And these laws are being progressed despite figures released by the Queensland Police Service, the Queensland Statistician’s Office and the Australian Institute of Criminology all revealing decreasing rates of youth in Queensland, including lowest recorded rates in 2022, while the Australian Bureau of Statistics has shown that youth crime has halved in that jurisdiction over the last 14 years.
ICRR further questions why laws are being progressed despite the bill’s statement of compatibility to human rights law clearly stating that these reforms are expected to have a “greater impact on Aboriginal and Torres Strait Islander children”, and this could specifically look like “more” First Nations kids “imprisoned for periods of time”.

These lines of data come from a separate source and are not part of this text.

When ScAgCuIn [F-43m] ((001)-plane biaxial strain: +1%) is calculated with r2SCAN (remark: without LO-TO splitting), the highest optical phonon frequency at Γ is 215 cm⁻¹.

We ran PBEsol on rhombohedral Ba2BiTaO6 (remark: without LO-TO splitting) and found that its highest optical phonon frequency at Γ is 761 cm⁻¹.

When Bi2O2Se (bismuth oxyselenide) [I4/mmm] ((100)-plane biaxial strain: +2%) is calculated with HISS (remark: without LO-TO splitting), the highest optical phonon frequency at Γ is 442 cm⁻¹.

We ran PET-OMAD-S (machine-learned potential) on In3GaAsPSb2 [Cm] ((001)-plane biaxial strain: -1.5%) (remark: without LO-TO splitting) and found that its highest optical phonon frequency at Γ is 336 cm⁻¹.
Simulation summary

Sr2AgCu3Sb4 in P-4m2, neutral Cu vacancy (5-fold site), 30-atom cell by DFT-r2SCAN -> average DOS within approximately ±0.4 eV of the Fermi level 0.346 states/eV per atom
ordered InAs$_{0.4}$Sb$_{0.6}$ in #12, neutral Sb-site vacancy (site 1 of 2), relative to the pure elements, supercell of 30 atoms by MACE-MPA-0 (machine-learned potential) -> ΔE$_f$ 0.08 eV
Mg$_6$Zn$_2$SeS$_5$Te$_2$ in #42 by DFT-r2SCAN -> hole effective mass m$_h$* harmonically averaged over directions 0.628 m_e, excess enthalpy over a mechanical mixture of Pmm2 Mg$_3$ZnSe$_3$Te and Pmm2 Mg$_3$ZnS$_3$Te 5.093 meV atom⁻¹
Cd$_5$ZnS$_4$Se$_2$ in #1, Cl on the S site (site 1 of 4), 1/8 substitution by DFT-r2SCAN -> a 4.174 Å, lattice constant b 6.872 Å, c 11.10 Å, average bond length at the dopant site (4 nearest neighbors) 2.755 Å, relative change in volume per atom 2.533 %
Co$_3$CuAl$_2$ in #99, neutral Cu-site vacancy, 24 atoms per supercell by MS0 -> average DOS within approximately ±0.4 eV of the Fermi level 0.493 states/eV per atom, spin polarization ratio near the Fermi energy -25.69 %, total spin magnetic moment of the cell 16.57 Bohr magnetons, maximum site-projected spin moment 1.521 Bohr magnetons
CsHgBrI2 in P21/m, (010) surface, 13.4 Å film by DFT-r2SCAN -> average nearest-neighbour interatomic distance 2.881 Å, z$_{max}$ − z$_{min}$ of the slab's atomic positions 10.72 Å, minimum distance between any two atoms 2.578 Å
Cs$_4$RbCuO$_2$Se in #123, F on the O site, 1/8 substitution by r2SCAN+rVV10 -> maximum site-projected spin moment 0.014 Bohr magnetons
V$_3$Mo$_4$ in #148, Cr on the Mo site (next to 2 Mo and 6 V), 1/16 substitution by DFT-PBEsol -> average DOS within approximately ±0.4 eV of the Fermi level 0.736 states/eV per atom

In this compatibility statement that she prepared, Queensland attorney general Deb Frecklington rejects the assertion that these measures will “directly or indirectly discriminate based on race”, as the “increased sentences will be applied equally to all children who are convicted of an offence”.
However, the Queensland youth justice system has always disproportionately impacted First Nations kids.
Figures show that on an average night in the 2023 June quarter, Queensland had 306 youths aged between 10 and 17 incarcerated in its child prisons. And 59 percent of these kids were Indigenous, despite Aboriginal and Torres Strait Islander youth only accounting for about 6 percent of the broader population between those ages.
“Any legislation that requires the state to build more prisons for children, that puts more armed police on the streets and erodes human rights is not about making us ‘safer’. In fact, this type of legislation puts us all at a greater risk of harm,” the ICRR researchers make certain.
“Genuine community safety requires addressing the social conditions that lead to offending, while dismantling the structural violence perpetrated by this type of legislation,” the document adds.